An Ontario judge has thwarted B.C. billionaire Weihong Liu's ambitious plan to acquire 25 Hudson's Bay leases for a new department store. The ruling marks the end of a protracted dispute involving prominent real estate firms and leaves Liu's company's financial viability and business strategy under scrutiny.
Key Takeaways
- Ontario Superior Court Justice Peter Osborne ruled Liu's business plan "deficient" and her company's assessment of lease obligations inadequate.
- The court found Liu's $375-million equity commitment insufficient to fund the new department store and deemed the financial projections unreasonable.
- Liu, who plans to appeal, expressed feelings of hurt and questioned the fairness of the court's decision.
- Concerns were raised about the lack of retail experience within Liu's senior management team.
Court's Decision and Reasoning
Ontario Superior Court Justice Peter Osborne delivered a decisive blow to Weihong Liu's attempt to take over 25 Hudson's Bay leases. The judge cited a "deficient" business plan and found that Liu's company "fell well short of a reasonable standard" in evaluating its capacity to meet the lease obligations. Osborne agreed with landlords that Liu's $375-million equity commitment was unlikely to adequately fund the proposed new department store. Furthermore, the projected financial outlook was deemed unreasonable, with the business plan described as "high-level and conceptual," lacking a deep understanding of the required work and associated costs.
The Transaction and Liu's Ambitions
The court order signifies the failure of Hudson's Bay's effort to transfer its leases to Liu, the chairwoman of mall owner Central Walk. This transaction, valued at $69 million, was part of Hudson's Bay's strategy to recoup over $1 billion in debt for its creditors. Liu, a self-made entrepreneur who immigrated from China, had previously acquired three malls in British Columbia that housed Hudson's Bay stores. In June, she paid $6 million to secure the leases as part of Hudson's Bay's real estate asset sale.
Liu's Reaction and Appeal Plans
In a statement to The Star, Liu declared her intention to appeal the ruling, expressing feelings of hurt and confusion. "I obviously don't understand and feel hurt, so why did we have to buy those three stores ourselves? Either HBC committed fraud, or the court was unfair," she stated. An appeal would necessitate the backing of Hudson's Bay, despite creditors accusing the retailer of mismanaging funds on Liu's deal, thereby reducing potential recoveries on their outstanding debt.
Concerns Over Management Experience
Justice Osborne also voiced concerns regarding the limited experience of Liu's senior management team. He noted that some key members, including CEO Linda Qin, who was previously a real estate agent, lack a proven track record in the retail sector.

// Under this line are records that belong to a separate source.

Computed values

Formula & Symmetry & System & Functional & Remark & Result \\
\hline
an isolated pair of neutral Ar and Ni atoms & - & lowest electronic state found, the interaction energy over the bare nuclei's repulsion & scalar-relativistic r²SCAN & not checked against measurements & ratio of the interatomic potential to the unscreened nuclear Coulomb repulsion at 1.8 Å 0.000381; ratio of the interatomic potential to the unscreened nuclear Coulomb repulsion at 2 Å 0.000192; ratio of the interatomic potential to the unscreened nuclear Coulomb repulsion at 2.2 Å 8.49e-05; ratio of the interatomic potential to the unscreened nuclear Coulomb repulsion at 2.4 Å 4.07e-05; ratio of the interatomic potential to the unscreened nuclear Coulomb repulsion at 2.6 Å 2.09e-05; ratio of the interatomic potential to the unscreened nuclear Coulomb repulsion at 2.8 Å 1.01e-05 \\
AlF₃ on Al/Ni-terminated NiAl(110) & - & - & detailed balance with unit sticking on RPBE//rev-vdW-DF2 & the same calculation in rev-vdW-DF2 missed its lab check on binding energies & log10(k_d/s⁻¹) for desorption at 200 °C 4.6; log10(k_d/s⁻¹) for desorption at 300 °C 6.7; log10(k_d/s⁻¹) for desorption at 400 °C 8.1 \\
CH₂CHCH₂* + O* -> CH₂CCH₂* + OH* on Mo (111) & - & - & optB88-vdW//rev-vdW-DF2 & not checked against measurements & energy of reaction with all species adsorbed separately 0.54 eV \\
Si at the coincidence interface of Rh(111) with β-Si3N4(0001) & - & one solute atom per 1.56 nm², matched at 25:3 surface cells, rotated by 30°, Si3N4 strained by 2% and 2% & RPBE & not checked against measurements; an idealized interface, with no sites tried inside the Si3N4 & ΔE_seg for the most stable segregation site, bulk Rh substitutional reference (negative = attractive) -0.83 eV \\
bare AlN(10-10) & - & surface Al atom (bonded to 3 N and H; 0.1 Å below the adsorbate-free surface's top heavy atom) beside reacted SiHMe3 (split into C2H7Si (on Al and N) and CH3 (on Al)), coverage 1.08 per nm² & PBEsol ΔSCF on r²SCAN+rVV10 geometries & its lab check passed, but had no case like this; other products may be lower & binding energy offset of the aluminum 2p3/2 photoemission peak from the substrate's own peak 0.37 eV \\
glassy InGaZnO₄ & - & In atom (bonded to 5 O and 1 H; to 6 O without the defect; 2.25 Å from the defect) at an O vacancy holding one H (charge -1; as H on metal; the missing O was bonded to 3 In and 1 Ga; nearest metals Ga at 1.5 Å, Zn at 1.9 Å, Ga at 2.2 Å, Zn at 3.2 Å and Ga at 3.3 Å) & DFT-r2SCAN & such values missed their lab check, which had only other elements; a learned potential made the glass; metals trap two of the electrons, and in HSE06 such forms are almost never as stable as charge +1 & ¹¹⁵In quadrupole coupling C_Q (eQV_zz/h) 85 MHz; electric-field-gradient (EFG) asymmetry η 0.54 \\
monoclinic HfO2 & P21/c & C on O's site next to interstitial H, on the O site with 3 Hf neighbours at a mean 2.08 Å, net spin 0 μB at charge +1 and 1 μB at charge 0 & DFT-r2SCAN & it has rearranged away from the named sites; a lower electronic state was found; one charge is never the lowest (negative U); the carrier changes its orbital on the way; one vibration describes it poorly; from an extrapolated curve; such barriers missed their lab check, and real ones can be far lower & classical electron capture barrier at charge +1 from the configuration coordinate diagram 0.20 eV; E_b (Marcus), electron capture, q = +1 0.00 eV \\
amorphous SiO₂ with 4.1 OH/nm² & - & MoOCl4 adsorbed on a full inhibitor layer of bis(dimethylamino)dimethylsilane (bound by SiMe2(NMe2)2 + H* → SiC4H12N* + C2H7N; 2.1 per nm²), 1.45 nm² supercell & rev-vdW-DF2//r²SCAN+rVV10 & not checked against measurements; one patch of a glass that a learned potential made; the adsorbed precursor is ionized, so this holds only at about one per cell; the slab has a lower form & energy change on adsorption of the intact molecule (negative if bound) -0.81 eV \\
WF₆ adsorbed on germanium (100)-(2×1) terminated with one Cl per dimer atom & - & undissociated, 0.78 molecules/nm² & ωB97M-V//r²SCAN+rVV10 & not checked against measurements & energy of adsorption, negative when adsorption is favorable -0.29 eV \\
the gas-phase dissociative electron attachment e⁻ + TaOF2 → TaOF⁻ + F & - & - & B2GP-PLYP-D3(BJ)//ωB97X-D3(BJ) & not checked against measurements & thermodynamic energy threshold E_thr at 0 K 5.08 eV \\
gaseous ReCl5 & - & name: rhenium pentachloride & ωB97M-V//ωB97X-D3(BJ) & - & Re(5d) character of the attached electron's orbital at the anion's equilibrium geometry 58 %; Cl(3p) character of the attached electron's orbital at the anion's equilibrium geometry 40 %; root-mean-square radius of the excess electron's orbital at the optimized anion geometry 1.8 Å \\
hydrogen interstitial (H_i) in amorphous In-Zn oxide with In:Zn = 1:2 & - & in charge state +1, bonded as H–O(Zn)3 with O–Zn distances 1.95, 1.99, 2.04 Å, next O 1.49 Å from H & DFT-r2SCAN & a learned potential made the glass; this method's wavenumbers just missed their lab check & harmonic wavenumber of the O–H stretching mode 2459 1/cm; oxygen–hydrogen bond length 1.030 Å; Bader charge of H 0.64 e \\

First-principles data

MgSc5Cu3Ni3 (Imm2) / PET-OMat-S (machine-learned potential) / polycrystalline shear wave velocity 2.730 km/s / Debye temperature (elastic) 359.3 K
RbScCr2O8 (C2/m), neutral Sc vacancy, 48-atom cell, from the pure elements / GGA-PBEsol (remark: doubtful: the cell, or its vacuum, may be too small for this result) / formation enthalpy 13.4 eV
BaGaAl (P-6m2), (11-20) surface plane, 13.3 Å film / r²SCAN / theoretical E_g 0.0 eV
SrYAuSe3 (P21/m) / optB88-vdW / theoretical minimum direct band gap 0.394 eV
TiCu2Al (Fm-3m), Mn substituting for Al, 1 in 8 / TM / near-Fermi-level density of states (DOS, window half-width ≈ 0.4 eV) 0.461 states/eV per atom / spin polarization near E_F -14.95 % / total spin magnetic moment of the cell 4.085 Bohr magnetons / maximum spin magnetic moment on a single atom 3.585 Bohr magnetons
Ir (P63/mmc), (0001) surface, 15.5 Å film / HSE06 (remark: doubtful: it includes the strain energy of another functional's geometry) / γ_surf 2.9 J m-2
Ga2B4As3Sb3 (P3m1), neutral arsenic vacancy (VAs) (next to 1 B), 36-atom cell / PBEsol+D3(BJ) (remark: doubtful) / total spin magnetic moment of the cell 0.999 Bohr magnetons
MoCuAl4 (P4/mmm) / EAM (force field) (remark: doubtful: it relaxed to a cell whose proportions differ from the given one's by over 8%) / lowest optical phonon frequency at Γ (imaginary shown as negative) 76.68 1/cm
Ta5WRu4 (P4/mmm) / GGA-PBEsol / volume per atom 16 Å³/atom
RuIr8 (I4/mmm), (110) surface plane, 22.9 Å film / r²SCAN / γ_surf 3.1 J m-2
Cs2LiDyBr6 (P4/mmm) / PET-OMat-S (machine-learned potential) / compression modulus 15 GPa
Hf5N2 (P-1), bismuth-for-hafnium substitution (BiHf) (site 3 of 3), 1 in 20 / r²SCAN+D3(BJ)-ATM+SOC (remark: doubtful: it includes the strain energy of another functional's geometry) / ΔE_sub 3.8 eV
CaAg2IrF8 (P2/m), neutral silver vacancy (VAg), 36-atom cell, from the pure elements / r²SCAN (remark: doubtful) / formation enthalpy 1.0 eV
HoAu2 (I4/mmm), (100) surface plane, 3.7 Å film / GGA-PBEsol / E_vac − E_F 4.1 eV
ScHfRuCo (F-43m), (110) surface plane, 6.7 Å film / GGA-PBEsol / γ_surf 2.3 J m-2
Rh3Cu4 (I4/mmm) / r²SCAN+SOC / volume per atom 13 Å³/atom
ScTiSnN (P63mc) / OFR2 / near-Fermi-level density of states (DOS, window half-width ≈ 0.4 eV) 0.512 states/eV per atom
PdGaO2 (P63/mmc) / SevenNet-0 (machine-learned potential) / elastic constant C44 39.18 GPa / polycrystalline Poisson's ratio ν (Hill average) 0.338
PdAu4Ag4 (I4/mmm), (001) surface plane, 8.0 Å film / r²SCAN+D3(BJ) / theoretical E_g 0.0 eV
YScCS (P63mc) / PET-OMat-S (machine-learned potential) / lowest optical phonon frequency at Γ (imaginary shown as negative) 74.70 1/cm
In2GaAlAs4 (I-42m), neutral Ga-on-Al antisite, 40-atom cell, from the pure elements / LDA (remark: doubtful: it includes the strain energy of another functional's geometry) / formation enthalpy 0.4 eV
Au4In10Bi (P-1), neutral gold vacancy (VAu) (site 1 of 2), 30-atom cell, from the pure elements / PET-OMat-S (machine-learned potential) / formation enthalpy 1.0 eV
SrW2O6 (C2/m), neutral O vacancy (site 1 of 2), 27-atom cell / HSE06 / maximum atomic displacement in the host lattice 0.156 angstrom
V4FeGe3 (I4/mcm), (100) surface plane, 9.4 Å film / r²SCAN+rVV10 (remark: doubtful) / γ_surf 2.6 J m-2
TiWAs2 (Pmc21) / r²SCAN / a-axis lattice constant 3.421 angstrom / b-axis lattice constant 6.404 angstrom / unit-cell edge length c 6.094 angstrom / crystal density 9.489 g/cm³ / mean nearest-neighbour (NN) spacing 2.506 angstrom / mean interatomic distance between titanium and its 8 nearest neighbouring atoms 2.699 angstrom
MgRh3In2 (P-3m1), (10-10) surface, 7.7 Å film / HSE06 / near-Fermi-level density of states (DOS, window half-width ≈ 0.2 eV) 0.267 states/eV per atom
YAgS2 (P212121), arsenic-for-sulfur substitution (AsS) (site 2 of 2), 1 in 16 / HSE06 (remark: doubtful: it includes the strain energy of another functional's geometry) / ΔE_sub 2.7 eV
Ba4SrIn6 (P-6m2), neutral indium vacancy (VIn) (10-fold site), 33-atom cell, from the pure elements / PET-MAD-S 1.6 (machine-learned potential) / formation enthalpy 1.4 eV
MgZnS2 (P3m1) / GW (G₀W₀@r²SCAN) / theoretical minimum direct band gap 4.124 eV
Mn2Pd4MgBi (C2/m) / r²SCAN / magnetic moment per atom 1.1 μ_B/atom
AgCu2Al2 (P4/mbm) / r²SCAN+rVV10+SOC (remark: doubtful: it includes the strain energy of another functional's geometry) / E_form -0.1 eV per atom
Fe3As (Pm-3m), (111) surface plane, 6.2 Å film / GGA-PBEsol / γ_surf 1.4 J m-2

PBE+D3(BJ) gives Sn2S2SeTe in P3m1, No. 156 (biaxially strained by -2% in the ordered crystal's own (0001) plane) a unit-cell parameter a of 3.715 Å and a c-axis lattice parameter of 12.37 Å.

DFT (PBE) predicts that the (001) face of ZnSnO3 (zinc metastannate) in C2/m, No. 12 (15.3 Å thick) has an IP of 7.70 eV.

PET-OMat-S (machine-learned potential) predicts that the (100) face of SnSiO4 in P-421m, No. 113 (6.7 Å thick) has a γ_surf of 0.78 J m-2.

DFT (PBE) predicts that a neutral La interstitial in La5Bi3 in P63/mcm (32-atom cell) has a D(E) averaged from about 0.4 eV below to about 0.4 eV above E_F of 1.055 states/eV per atom.

DFT (PBEsol) gives the Mg(Al) defect in gallium aluminum nitride (Ga2AlN3) in I-4m2, No. 119 (substitution level 1/5) (remark: doubtful) a total magnetic moment per cell of 0.105 Bohr magnetons and a largest local magnetic moment (spin contribution) of 0.010 Bohr magnetons.

DFT (PBEsol) predicts that the H(i)^0 defect in TaSiC2 in P3m1, No. 156 (36-site supercell) has a max. displacement of host atoms of 0.210 Å.

DFT (PBEsol) gives a neutral B vacancy in ThB6 in Pm-3m (28-atom cell, B-rich) (remark: doubtful) a ΔE_f of 1.90 eV.

DFT (PBEsol) gives the P(Si) defect (site 3 of 9) in GeSi9C2 in Pm, No. 6 (substitution level 1/18) a substitution energy of 0.85 eV.

PBE+D3(BJ) gives the V(S)^0 defect (site 6 of 8) in titanium molybdenum platinum sulfide (TiMo2PtS8) in P3m1, No. 156 (36-site supercell) a mean outward displacement of first-shell atoms from the defect site of 0.021 Å and a max. displacement of host atoms of 0.091 Å.

DFT (PBE) gives the (100) face of magnesium zinc oxide (MgZnO2) in Ama2, No. 40 (11.5 Å thick) an E_vac − E_CBM of 3.75 eV.

HSE06@PBE gives the (001) face of ordoñezite (zinc antimonate) (18.7 Å thick) an IP of 8.55 eV.

PBE+D3+SOC predicts that a two-dimensional crystal of SnGeS4 has an IP of 6.46 eV.

DFT (PBE) predicts that the (11-20) face of AuAg6 intermetallic in R-3, No. 148 (7.6 Å thick) has a work function of 4.11 eV.

hybrid DFT (HSE06) gives a neutral Zr vacancy in HfZrO4 in P-421m (24-atom cell) a theoretical largest gap near E_F of 2.474 eV, a theoretical gap between the highest occupied and lowest unoccupied levels of 0.404 eV, a total magnetic moment per cell of 4 Bohr magnetons and a largest local magnetic moment (spin contribution) of 1.072 Bohr magnetons.

DFT (PBE) predicts that Zr2SiGeO8 in I-4, No. 82 has a ZrGeO4–ZrSiO4 mixing energy (I41/a endmembers as reference) of 5.366 meV per atom.

PET-MAD-S 1.6+D3(BJ) (machine-learned potential) predicts that aluminum gallium nitride (Al3GaN4) in P63mc, No. 186 has a GaN–AlN mixing energy (P63mc endmembers as reference) of -0.241 meV per atom.

DFT (PBE) gives the (10-10) face of Ti2AlC MAX phase in P63/mmc, No. 194 (5.3 Å thick) a D(E) averaged from about 0.2 eV below to about 0.2 eV above E_F of 0.840 states/eV per atom.

DFT (PBEsol) gives a two-dimensional crystal of Pt3TeSSe4 (remark: doubtful) an IP of 5.67 eV.

DFT (r2SCAN) gives the (0001) face of hexagonal diamond tin (H-terminated 7.6 Å slab) an IP of 4.72 eV.

PET-MAD-S 1.6 (machine-learned potential) gives the V(Bi)^0 defect (next to 4 Ga) in InGa2Bi3 intermetallic in P3m1, No. 156 (24 atoms per supercell, pure elements as reference) a ΔE_f of 2.44 eV.

DFT (PBEsol) gives Al substituting for Zn (site 1 of 3) in Ag3Zn3Sn2 in Pm (under -0.5% of biaxial strain in the (010) plane (on the ordered crystal's own axes), 16.7% Al) a unit-cell parameter a of 5.566 Å, a length of lattice vector b of 4.355 Å, a c-axis lattice parameter of 6.093 Å, a mean dopant-site bond length (CN = 10) of 2.849 Å and a change in average atomic volume of 0.913 %.

DFT-LDA predicts that MnBi2Se2Te2 in R-3m, No. 166 has a B_0 of 48 GPa.

DFT (PBEsol) gives molybdenum niobium nitride (MoNbN2) in P-6m2, No. 187 (remark: doubtful) a D(E) averaged from about 0.4 eV below to about 0.4 eV above E_F of 0.456 states/eV per atom.

DFT-LDA predicts that a sheet of SnSSe in Cm (1 layer) (remark: doubtful) has an effective mass of electrons of 0.33 m_e.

The incomplete efforts to hire former Hudson's Bay executives and managers further contributed to the judge's assessment. "The overall lack of experience at the leadership level represents a significant risk to the operational viability of launching and managing 25 large department stores in the contemplated timeline," Osborne wrote.
Liu, however, dismissed the judge's comments on experience, suggesting that extensive experience can sometimes hinder innovation. "Those with experience often become a barrier to innovation. How can you know I won't succeed if you don't let me try?" she remarked.